What is duck confit?

You may have seen duck confit, or confit de canard, available in a can and wondered what this specialty food from France was all about.

Confit is often a duck but it can be a goose, turkey or even pork. The meat is cooked in its own fat before being canned and preserved in it as well. When you open the can, you will see the meat covered in this fat. It may not look too appetizing at this point, but you are just minutes away from enjoying a delicious gourmet meal.

This fashion of preparing a duck is considered a specialty of the Gascony region in south-west France, reputed for its foie gras and Armagnac brandy as well.


Some tips for enjoying confit de canard

  • Place the can in a pot of simmering water in order to melt the fat before opening the can.
  • You can drain off the fat and use it cook something in, such as potatoes for a Confit Sarlandais.
  • You can heat your duck thighs in the oven or in a skillet.
  • The leg is the meatiest part and more tasty than the wing, but the wing is more tender and perhaps easier to eat because it has fewer bones. Usually you will find just legs that have been canned.


Make your own?

ducks In France people will prepare a confit de canard at home. The poultry is cured for 24 hours with salt and perhaps some seasonings such as garlic, thyme, and nutmeg before being cooked very slowly covered in a lot of duck fat. After it has been prepared, you can eat it right away or store it safely in the refrigerator covered in its fat for one or two months.

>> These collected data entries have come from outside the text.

Estimates, from a fitted model

ML-estimated heat conductivity [W/(cm K)]
Nb₃Se₄Cl: 0.023
YRbSe₂: 0.024
Nb0.92V0.08N0.994: 0.32
Nb₂.₇Ta₀.₃Zn₁.₀₀₅S₆ [P6₃22, #182]: 0.023
InEuO3: 0.067
W₂Yb₂O₇: 0.042
BiGd₃O₆ [Cmc2₁, #36]: 0.014
MnYSb: 0.029
Li₂CaCd₈SiSn₄: 0.10
Ni4HfAs2: 0.069
LiAsN₂: 0.23
TlCsSb₄S₇: 0.0061
BaGa2ZrO6: 0.026
CsLi3O2: 0.023
Cd₀.₅₅Sr₀.₄₅F₂: 0.019
BaAg2SnO4: 0.016
Y₁.₈Bi₀.₂O₃: 0.033
ZnSnP1.02As0.98: 0.039
ordered Mg₀.₇₅Zn₀.₂₅SiN₂: 0.10
FeScSb: 0.066
AlLiS₂: 0.10
BiSbS₃: 0.0079
CuCr₁.₆₄Sn₀.₃₆S₄: 0.018
BaCS₃ [Imma, #74]: 0.011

Estimates from a network trained on simulations for known or invented materials (not simulated directly):

V$_{12}$AlP$_3$ (Pmmm); ML-DFT-r2SCAN; P(E$_F$) -20 %
CoTiS2 (Cmce); ML-r²SCAN+rVV10; spin polarization of the current -43 %
Li$_2$NiFeO$_4$ (Pmn2$_1$); ML-r²SCAN+U; largest local moment 3.5 μB
Ti$_2$Cu$_{13}$Ag$_2$Pd$_6$ (Pmmn); ML-DFT-r2SCAN; Q$_{LSP}$ (−ε′/ε″) at 633 nm 0.3
Mg$_{19}$SnSe$_3$S$_{15}$O$_2$ (P2$_1$); ML-r²SCAN+rVV10; magnetic moment 0.00 μB per atom
Sc2SiS (I-42d), neutral Sc vacancy, Sc-rich; ML-r²SCAN+rVV10; defect formation energy without geometry optimisation 3.7 eV
Ti$_3$Cr$_9$C$_8$N$_3$ (I$\bar{4}$m2); ML-DFT-r2SCAN; maximum spin moment within an atomic sphere 1.4 μB
Rb$_3$CaZn$_2$F$_9$ (P$\bar{3}$m1); ML-DFT-r2SCAN; ab-plane hole mass 3 mₑ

Q: What does ML-r2SCAN+rVV10 give for AgMg2AlS4 (No. 121)?
A: The pressure derivative of the band gap is 68 meV/GPa.

Task: estimate the ML-r2SCAN result for Bi4MnO7 (No. 12).
Answer: pressure derivative of the band gap -46 meV/GPa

Within ML-r2SCAN meta-GGA, a (10-10)-oriented surface of Fe₄Co₃Ru [R-3m] is found to have a specific surface energy of 2.8 J m-2. Within ML-r2SCAN+U+rVV10, a (11-26)-oriented surface of In₃Rh₁₂Se₂₁Br₂Cl [R3m] is found to have a specific surface energy of 0.8 J m-2. A (111)-oriented surface of Y₂TiPd₃ [P4/mmm] was studied in ML-DFT (PBEsol), where its specific surface energy equals 1.4 J m-2. Within ML-r2SCAN meta-GGA, a (01-12)-oriented surface of Ba₃Si₂Po₆ [R-3c] is found to have a specific surface energy of 0.2 J m-2. Within ML-r2SCAN meta-GGA, a (0001)-oriented surface of Ca₃RhBi₃ [P-6m2] is found to have a specific surface energy of 0.5 J m-2. A (211)-oriented surface of Y₂₅Te₃Ir₁₂ [Im-3] was studied in ML-r2SCAN meta-GGA, where its specific surface energy equals 1.1 J m-2. A (10-11)-oriented surface of Bi₂Ge₄Se₇ [R-3m] was studied in ML-r2SCAN meta-GGA, where its specific surface energy equals 0.3 J m-2. A (116)-oriented surface of HfNi₄Al₈ [I4/mmm] was studied in ML-r2SCAN meta-GGA, where its specific surface energy equals 1.9 J m-2. Within ML-r2SCAN meta-GGA, a (221)-oriented surface of YHf₃O [Pm-3m] is found to have a specific surface energy of 1.5 J m-2. Within ML-r2SCAN meta-GGA, a (001)-oriented surface of Sc₃Co₈As₃IrPd [C2] is found to have a specific surface energy of 1.6 J m-2. Within ML-r2SCAN meta-GGA, the (110) surface of Li8CuAg2YSb4 [I-42m] is found to have a specific surface energy of 0.6 J m-2. The (211) surface of NiO [Fm-3m] was studied in ML-r2SCAN meta-GGA, where its specific surface energy equals 1.9 J m-2. A (210)-oriented surface of C₂₂H₁₇P [P2₁] was studied in ML-r2SCAN+rVV10, where its specific surface energy equals 0.1 J m-2. Within ML-r2SCAN meta-GGA, the (10-10) surface of Lu2Be3C3 [P63/mmc] is found to have a specific surface energy of 1.9 J m-2. Within ML-r2SCAN meta-GGA, a (110)-oriented surface of RbFe₃Ru₄O₁₂ [Im-3] is found to have a specific surface energy of 1.3 J m-2. Within ML-r2SCAN meta-GGA, the (0001) surface of Sr2InGe3 [P3m1] is found to have a specific surface energy of 0.7 J m-2. A (111)-oriented surface of Li₉Cu₃P₄₄ [Cm] was studied in ML-r2SCAN+rVV10, where its specific surface energy equals 0.6 J m-2. The (0001) surface of Na6PbS4 [P63mc] was studied in ML-r2SCAN meta-GGA, where its specific surface energy equals 0.3 J m-2. A (20-1)-oriented surface of Fr₄Te₃O₉ [C2] was studied in ML-r2SCAN meta-GGA, where its specific surface energy equals 0.2 J m-2. Within ML-r2SCAN+rVV10, a (001)-oriented surface of MoNiIr₂ [I4/mmm] is found to have a specific surface energy of 3.3 J m-2. Within ML-r2SCAN meta-GGA, a (100)-oriented surface of Al₂CoRh [P2₁/m] is found to have a specific surface energy of 2.0 J m-2. Within ML-r2SCAN+rVV10, a (203)-oriented surface of NiIn₂Se₄ [P1] is found to have a specific surface energy of 0.6 J m-2. Within ML-r2SCAN meta-GGA, a (10-14)-oriented surface of Y₆IO₁₂ [R-3] is found to have a specific surface energy of 1.0 J m-2. Within ML-r2SCAN+rVV10, a (100)-oriented surface of In₂Ga₃P₃S₃ [Pmm2] is found to have a specific surface energy of 0.8 J m-2.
In0.125Ga0.875As/GaN on GaN(0001) by ML-HSE06 with spin–orbit coupling → predicted second layer's gap 2.81 eV
RuAuSn4 in P4/mmm by ML-r²SCAN → mean sound speed 1.97 km/s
Formula, Symmetry, Functional, Result
Tm2Si2O7 (thulium disilicate), P41212, ML-r2SCAN shifted to the HSE06 gap, refractive index at 589 nm 1.77
CoZn2O4, I-42d, ML-r2SCAN+U, largest atomic moment 2.92 μB
CuAcBaTe2S, Cmcm, ML-r2SCAN+rVV10 shifted to the HSE06 gap, direct absorption at 589 nm 0.5 per μm
Ba2MgCu4Sb3, P-4m2, ML-r2SCAN, elastic constant (C11) 105 GPa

Zr25.3Nb8O58.7N8 glass by ML-r2SCAN+rVV10 (remark: a learned potential made the glass) → formation energy per atom (E_form) -3.22 eV/atom
CrH6K2Li [P-3m1] by ML-r2SCAN meta-GGA → electronic contribution to the dielectric constant from r2SCAN 2.82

I have never tried it, preferring the convenience of opening a can and having a delicious meal ready in a few minutes.

Some ways to serve it

  • Cassoulet - This is a heavy stew made from large white beans and including a variety of rich meats depending upon the region and even the town in which the cassoulet is prepared. Confit of duck is sometimes included along with various sausages, ham, and lamb.
  • Confit Sarlandais - This traditional fashion of serving the confit comes from Perigord, an area east of Bordeaux renowned for its hearty cuisine. The duck is served with sliced potatoes that have been sauteed in the the fat that was used to preserve the poultry. This makes a delicious and easy meal when served with a simple salad.
  • Salade Landais - Here the duck is chopped up and served warm on top of a bed of greens, sometimes accompanied by preserved cep mushrooms and dressed with a walnut oil vinaigrette.
  • Try it with this celery root puree or with this easy glazed turnip recipe.
  • Since confit is so rich and flavorful itself, these simply prepared vegetables make the perfect backround with which to serve it.
Keep in mind when enjoying confit that duck and goose are fatty meats, and when they are preserved in fat, they are even richer. A small portion should be plenty to satisfy and don't forget to balance your meal with a salad and light dessert.